We shall follow this design closely to obtain the same semantics, in particular, using Java MethodHandles as an equivalent to C pointer to function.

3.3.1. Representing a Python Class

In CPython, objects are C structs and all operations on them are supplied by a PyTypeObject. Every Python object points to the PyTypeObject of its Python type. The PyTypeObject contains pointers to functions supporting the operations that the Python interpreter might perform on an object. In many cases, the supporting function essentially implements a particular opcode, apart from the stack effects.

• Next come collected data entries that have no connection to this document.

Relaxed crystal structures

CsAu (Fm-3m), relaxed in HSE06:
{"group": "Fm-3m", "cell": {"a": 7.456}, "sites": [["Cs", "4a", 0, 0, 0], ["Au", "4b", 0.5, 0.5, 0.5]]}

CsAu (Pm-3m), relaxed in HSE06:
{"group": "Pm-3m", "cell": {"a": 4.381}, "sites": [["Cs", "1a", 0, 0, 0], ["Au", "1b", 0.5, 0.5, 0.5]]}

KAu (Fm-3m), relaxed in HSE06:
{"group": "Fm-3m", "cell": {"a": 6.839}, "sites": [["K", "4a", 0, 0, 0], ["Au", "4b", 0.5, 0.5, 0.5]]}

YN (Fm-3m), relaxed in HSE06:
{"group": "Fm-3m", "cell": {"a": 4.882}, "sites": [["Y", "4a", 0, 0, 0], ["N", "4b", 0.5, 0.5, 0.5]]}

CaSe (Fm-3m), relaxed in HSE06:
{"group": "Fm-3m", "cell": {"a": 5.946}, "sites": [["Ca", "4a", 0, 0, 0], ["Se", "4b", 0.5, 0.5, 0.5]]}

SrTe (Fm-3m), relaxed in HSE06:
{"group": "Fm-3m", "cell": {"a": 6.699}, "sites": [["Sr", "4a", 0, 0, 0], ["Te", "4b", 0.5, 0.5, 0.5]]}

C -4.6 3.276 20.323
C -1.529 3.265 20.32
Si 0.003 4.349 20.331
Si -3.058 4.356 20.332
C -7.697 7.602 20.315
C -4.612 7.614 20.292
Si -9.241 8.685 20.326
Si -6.158 8.686 20.306
Si -3.07 8.691 20.305
C -7.701 11.948 20.335
Si -9.229 13.042 20.333
C 1.539 3.255 20.363
C -6.13 5.44 21.823
Si -4.604 6.502 21.814
C -0.01 1.105 21.882
Si -1.54 2.181 21.869
C -3.053 5.489 21.864
C 0.001 5.484 21.854
Si -7.68 6.493 21.85
Si -1.53 6.57 21.887
C -9.239 9.762 21.877
C -6.169 9.801 21.856
Si -10.769 10.858 21.938
Si -7.712 10.854 21.89
C -4.587 7.672 23.188
Si -6.163 8.559 23.233
C -1.565 3.36 23.253
Si 0.001 4.341 23.339
Si -9.249 12.949 23.288
C 1.512 3.306 23.438
C -4.591 3.364 23.382
Si -3.073 4.399 23.395
C -7.663 7.535 23.377
Si -9.182 8.583 23.377
Si -3.095 8.703 23.375
C -7.702 11.93 23.379
Pd -7.106 6.033 24.946
Pd -0.52 6.496 24.932
Pd -8.505 10.299 24.943
Pd -4.932 7.665 25.224
Pd -10.972 8.722 25.217
Pd -1.257 3.776 25.292
Pd 1.318 2.738 25.712
Pd -3.116 5.653 25.741
Pd -1.195 1.105 26.096
Pd -5.351 4.038 26.089
Pd -9.368 6.89 26.544
B -9.122 9.019 26.517
B -5.185 9.439 26.48
Pd -7.098 8.531 26.649
B -4.957 6.012 26.654
B -9.409 12.46 26.668
B -1.416 6.564 26.776
B -0.462 2.864 26.931
Pd -2.712 3.16 27.625
Pd -0.491 4.878 27.678
Pd -6.785 6.022 27.724
Pd -8.711 10.794 27.71
Pd -4.599 7.773 27.816
Pd -10.927 9.179 27.776
Pd 1.9 3.902 28.758
Pd -4.447 5.105 28.769
Pd -2.164 6.75 28.791
Pd -0.432 2.303 28.928
Pd -8.628 8.142 28.941
Pd -6.215 9.72 28.976
B -2.441 4.663 29.23
B -6.587 7.627 29.247
B 0.809 5.639 29.309
B -7.347 11.443 29.327
B -3.203 8.531 29.378
B -10.699 10.6 29.413
Pd -2.816 2.995 30.445
Pd -0.696 4.764 30.447
Pd -6.917 5.895 30.445
Pd -4.798 7.665 30.447
Pd -11.019 8.796 30.445
Pd -8.899 10.565 30.447
Pd -1.204 0.922 31.401
Pd 0.916 2.689 31.404
Pd -5.306 3.822 31.401
Pd -3.185 5.59 31.404
Pd -9.407 6.722 31.401
Pd -7.287 8.49 31.404
B 0.572 0.994 32.591
B -3.53 3.894 32.591
B 0.394 4.383 32.597
B -7.631 6.795 32.591
B -3.708 7.283 32.597
B -7.809 10.183 32.597
Pd -1.498 3.458 32.954
Pd -0.694 6.153 32.955
Pd -5.6 6.359 32.954
Pd -4.795 9.053 32.955
Pd -9.701 9.259 32.954
Pd -8.897 11.954 32.955
Pd -1.211 0.879 34.082
Pd 0.882 2.659 34.084
Pd -5.312 3.779 34.082
Pd -3.22 5.56 34.084
Pd -9.414 6.679 34.082
Pd -7.321 8.46 34.084
B -0.802 2.557 35.509
Pd -2.886 3.016 35.486
B 2.335 3.6 35.499
Pd -0.637 4.689 35.481
B -4.903 5.457 35.509
Pd -6.988 5.917 35.486
B -1.766 6.5 35.499
Pd -4.739 7.589 35.481
B -9.005 8.357 35.509
Pd -11.089 8.817 35.486
B -5.868 9.4 35.499
Pd -8.84 10.489 35.481
Pd -1.241 0.923 36.742
Pd 0.948 2.64 36.744
Pd -5.343 3.823 36.742
Pd -3.154 5.541 36.744
Pd -9.444 6.723 36.742
Pd -7.255 8.441 36.744

The strained slab of C2/c Pd5B2(100) alone (24 B and 60 Pd atoms), relaxed in r2SCAN+rVV10:
84
Lattice="3.0762 4.3503 0 -12.3046 8.7007 0 0 0 25.6" pbc="T T F"
Pd -2.808 3.064 6.977
Pd -0.625 4.784 6.977
Pd -6.91 5.964 6.977
Pd -4.727 7.684 6.977
Pd -11.011 8.865 6.977
Pd -8.828 10.584 6.977
B -1.05 3.117 8.183
B -5.152 6.017 8.183
B -1.159 6.456 8.188
B -9.254 8.917 8.182
B -5.26 9.356 8.188
B -9.362 12.257 8.188
Pd -1.25 0.997 8.304
Pd 1.01 2.661 8.305
Pd -5.352 3.897 8.303
Pd -3.091 5.561 8.305
Pd -9.453 6.798 8.304
Pd -7.193 8.462 8.305
Pd -2.774 3.002 9.633
Pd -0.69 4.79 9.633
Pd -6.875 5.902 9.633
Pd -4.791 7.69 9.633
Pd -10.977 8.801 9.633
Pd -8.893 10.59 9.633
Pd -0.39 2.236 10.802
Pd 1.896 3.881 10.799
Pd -4.492 5.136 10.802
Pd -2.206 6.781 10.799
Pd -8.593 8.036 10.802
Pd -6.307 9.682 10.799
B -2.457 4.674 11.094
B 0.784 5.645 11.091
B -6.559 7.574 11.093
B -3.318 8.545 11.091
B -10.66 10.474 11.093
B -7.42 11.445 11.091
Pd -2.804 2.992 12.321
Pd -0.685 4.761 12.322
Pd -6.906 5.892 12.321
Pd -4.787 7.661 12.322
Pd -11.008 8.792 12.321
Pd -8.888 10.561 12.322
Pd -1.193 0.918 13.277
Pd 0.928 2.686 13.279
Pd -5.295 3.819 13.277
Pd -3.174 5.586 13.279
Pd -9.396 6.719 13.277
Pd -7.276 8.486 13.279
B 0.583 0.991 14.466
B -3.519 3.891 14.466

In order to emulate this, we must be able to get, from any Python object in our implementation, a type in which we find a definition of each supporting function (or from which we find the function doesn’t apply to that type of object). To this end, we define a class PyType, and require every PyObject be able to produce a reference to it.

interface PyObject {
    PyType getType();
}
class PyType implements PyObject {
    // ...
    final String name;
    // ...
    @Override
    public String toString() { return "<class '" + name + "'>"; }
}

In CPython, a PyTypeObject includes a table of pointers (called “slots”), one for each supporting function. A slot may contain NULL, meaning that that function is not defined for the type. The table is multi-level, in that some of the fields in a PyTypeObject contain pointers to sub-tables of more slots, with the possibility that that the sub-table pointer is NULL, meaning none of the slots in that table apply. For example, there is a sub-table for numerical operations, and another for operations applicable to sequences, and the pointers to these are non-null only if the type is numerical, or a sequence, respectively.

Let’s take a look at how this is used.

3.3.2. A Unary Operation UNARY_NEGATIVE

We start with a unary operation, as the logic is more complicated for binary ones.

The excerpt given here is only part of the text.